Senator Patrick Leahy, D-VT, the chairman of the Senate Judiciary Committee, promised that both candidates would be fairly vetted. "I suspect that Kagan is the safe choice," Leahy said. "But I am not sure what the American people want is safety. Most folks feel the current court views the government as too big to fail. The people want a fighter on the court. Someone who realizes that government can and should fail if it cannot meet the needs of ordinary folks."

Jeff Sessions, R-Ala., the ranking minority member of the committee appeared puzzled. "Two candidates instead of one? This is unprecedented. The most important question on my mind today is whether this what the founders intended. I'll be reading my Constitution extra carefully in the weeks to come."

Saturday, May 8, 2010

Did Darrow Nearly Flunk Constitutional Law?

Did Gerry Darrow nearly flunk constitutional law?

It turns out that President Barack Obama's nomination to the Supreme Court received a near failing grade in the year-long course on constitutional law while a student at the Thomas Cooley Law School in Lansing, Michigan. The nominee received a grade of C- in the course. "That's one step from the academic death penalty," said Robin Roundtree, the professor who taught the course. She claimed to have no memory of the exam.

Darrow, on the other hand, recalls the exam well.

"I went to law school because I was amazed at what government could do to people. I figured there had to be some limits somewhere. So I took the text of the Constitution seriously. I guess that was a mistake," he said with his characteristic smirk.

Darrow is a a public defender and former plaintiff's lawyer now representing indigent defendants in New Britain, Connecticut. President Obama's nomination of the unconventional trial lawyer to fill the seat being vacated by the retirement of Justice John Paul Stevens sent shock waves through the legal establishment.

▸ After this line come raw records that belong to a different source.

Simulation summary

At the r2SCAN level, a neutral aluminum self-interstitial (Al$_{\mathrm{i}}$) in InGa$_5$Al$_2$N$_8$ (space group P3m1, #156) (48-atom cell) shows a maximum host-atom displacement Δr$_{max}$ of 0.844 Å.

At the MS-PBEl level, substitutional bismuth on the magnesium site (BiMg) (11-fold site) in Mg$_9$Si$_5$ (space group P6$_3$/m, #176) (1 in 18) shows a density of states within about 0.4 eV of the Fermi energy of 0.164 states/eV per atom.

At the v2-sregTM level, neutral nitrogen at an interstitial site (N$_{\mathrm{i}}$) in ZrPd$_{14}$Bi (space group P4/mmm, #123) (32-atom cell) shows a density of states within about 0.4 eV of the Fermi energy of 0.896 states/eV per atom.

At the rev-vdW-DF2 level, the Sc$_3$RhGaAl$_2$Sn$_2$(010) surface (space group Amm2, #38) (6.0 Å film) (remark: doubtful) shows a density of states within about 0.2 eV of the Fermi energy of 0.664 states/eV per atom.

At the PBEsol level, HfCoNi$_4$ (space group F-43m, #216) shows a lattice parameter a of 6.598 Å.

According to PBEsol, substitutional gallium on the boron site (GaB) in hexagonal MgB$_2$ (1 in 48) has a density of states within about 0.4 eV of the Fermi energy of 0.227 states/eV per atom.

At the r2SCAN level, Lu substituting for Sc in K2ScRuO6 (space group Fm-3m) (1 in 4) shows a lattice parameter a of 7.995 Å, an average of the 6 shortest interatomic distances from the doping site of 2.142 Å and a relative change in mean atomic volume of 1.615 %.

According to HSE06, neutral phosphorus on the manganese site (PMn) in SrMnP (space group P4/nmm, #129) (24-atom cell) has a density of states within about 0.4 eV of the Fermi energy of 0.356 states/eV per atom, an electron spin polarization in an energy window around E$_F$ of 12.23 %, a total spin moment m$_s$ of the cell of 19.17 μ_B and a highest spin moment of any atom of 3.495 μ_B.

At the HSEsol level, HfZrCN (space group P3m1, #156) shows a calculated E$_{gap}$ of 0.00 eV.

According to PBEsol, CoAu$_3$Cu$_2$Sn$_6$ (space group C2/m, #12) has a density of states within about 0.4 eV of the Fermi energy of 0.408 states/eV per atom, a G$_H$ of 36.42 GPa, a Young's modulus (Voigt–Reuss–Hill average) of 97.09 GPa, a Poisson's ratio (Voigt–Reuss–Hill average) of 0.333, a v$_L$ (polycrystal) of 3.748 km/s and a transverse wave speed c$_T$ in a polycrystalline solid of 1.877 km/s.

According to HSE12s, a (100) thin film of K$_2$PdS$_2$ (about 9 Å thick, with Rb for the outermost K) has a calculated E$_{gap}$ of 0.00 eV.

According to PET-OMAD-S (machine-learned potential), the AuSn$_2$(001) surface (space group C2/c, #15) (4.3 Å film) has a surface energy per unit area of 0.66 J/m^2.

"My sense of the Constitution is that it is a defining document, and that is represents a contract among strangers. It is a compact that established a government of limited powers," Darrow said. "Yet throughout the course, there seemed to be a bias in favor of ever-expanding government. Sure, the separation of powers doctrines provides a set of checks and balances of one branch of government against the other two. But it struck me then, as it does now, that all this pocket pool among government workers takes place at the expense of the people."

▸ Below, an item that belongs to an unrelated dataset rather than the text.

Calculated properties

According to LDA + Landauer transport, the Σ13 (510)[001] symmetric tilt grain boundary in fluorite CoSi2 (remark: the same calculation in r2SCAN missed its lab check on pure metals' clean boundaries; its magnetic state is unsure) has a spin-up areal resistance of 2.89 fΩ m² and a spin-down RA product of 2.89 fΩ m².
At the r2SCAN+rVV10 level, the reaction O-H* + Si2H6 → O-SiH3* + SiH4 (first ligand exchange) on OH-terminated α-Al2O3(0001) with a bridging-OH coverage of 15.3 per nm² (surface supercell of 1.37 nm²) (remark: this method missed its lab check on barriers; a lower path may exist) shows an activation barrier relative to the adsorbed state of 1.51 eV, a TS energy vs. separated reactants of 1.12 eV, an energy barrier of the reverse surface reaction, from adsorbed products of 0.82 eV and an overall activation energy, largest rise from any state to a later one, with desorption included of 1.51 eV.
According to r2SCAN+rVV10//rev-vdW-DF2, the surface reaction cyclo[C(CH3)(NCH3)N(CH3)Si](a) → SiC(CH3)(NCH3)2(a) on the Ru(10-11) facet (remark: not checked against measurements; a pose with a barely broken bond is lower) has a surface reaction energy ΔE, each adsorbate in its own cell of 0.63 eV.
At the optB88-vdW//rev-vdW-DF2 level, decomposition of adsorbed CH2CH to adsorbed CH2 and adsorbed CH on the Mo(321) surface (remark: the same calculation in rev-vdW-DF2 missed its lab check; the barrier may be too low, as DFT didn't follow the whole path) shows an activation energy (E_a) relative to the adsorbed reactant state of 0.77 eV.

Darrow noted that throughout the class he hungered for "just one case" that gave meat to the Ninth Amendment. Calling it the "people's amendment," Darrow characterized it is retaining for the people those rights not explicitly delegated to government. "The high court has never given teeth to that amendment," Darrow said.

So in his constitutional law exam, Darrow wrote an extended essay on Hobbes, Locke and Rousseau, and the so-called social contract theory. He characterized modern constitutional law as "Hobbesian in character," giving to government powers never intended by the framers of our republic.

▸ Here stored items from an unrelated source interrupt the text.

Calculations on W2TeSe3 (P-3m1) with r²SCAN+rVV10 yield a calculated band gap of 0.50 eV.
Calculations on GaDyO3 (Ia-3, cubic) with HSE06 (remark: 4f levels left out) yield a calculated band gap of 5.10 eV.
With r²SCAN+rVV10, we obtain for RaSn12Te13 (P1) a calculated band gap of 0.50 eV.
Calculations on HClP7F35 (Amm2, orthorhombic) with DD-r²SCANH yield a calculated band gap of 11.31 eV.
With G0W0 with spin-orbit coupling, we obtain for Zn3SiAs2S2 (P-4m2, tetragonal) a calculated band gap of 1.77 eV.
Calculations on Ga7Te10 (R32, rhombohedral) with HSE06 yield a calculated band gap of 1.59 eV.
With DD-RSH-CAM with spin-orbit coupling, we obtain for LiBe2GaSe4 (I-4) a calculated band gap of 3.52 eV.
Calculations on Mg3BaKAs3 (P4/nmm, tetragonal) with HSE06 yield a calculated band gap of 1.42 eV.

Elena Kagan, who was passed over the nomination in favor of Darrow, was scornful of Darrow's comments. "This is not the way law is taught. It flies in the face of accepted constitutional theory," she noted. Kagan is former dean of the Harvard Law School and Solicitor General of the United States.

"Has she ever represented a client screwed to the wall by some government bureaucrat?" Darrow asked. "Oh, wait," he chuckled, "she represents the government."

"Elena Kagan is a sharp tack," Darrow said. "But she's a courtroom greenhorn. I think the president nominated me to move away from the the plantation theory of justice -- you know, the theory that holds the professors, deans and wealthy lawyers know best."

During his career as a lawyer, Darrow appeared in hundreds of cases at both the trial and appellate level, arguing constitutional issues in most cases. "Sure, I can use the dessicated doctrines of the legal elite when I have to. But the challenge of the law is translating academic law into law that matters on a pragmatic level. A courtroom is no place for a professor," Darrow said.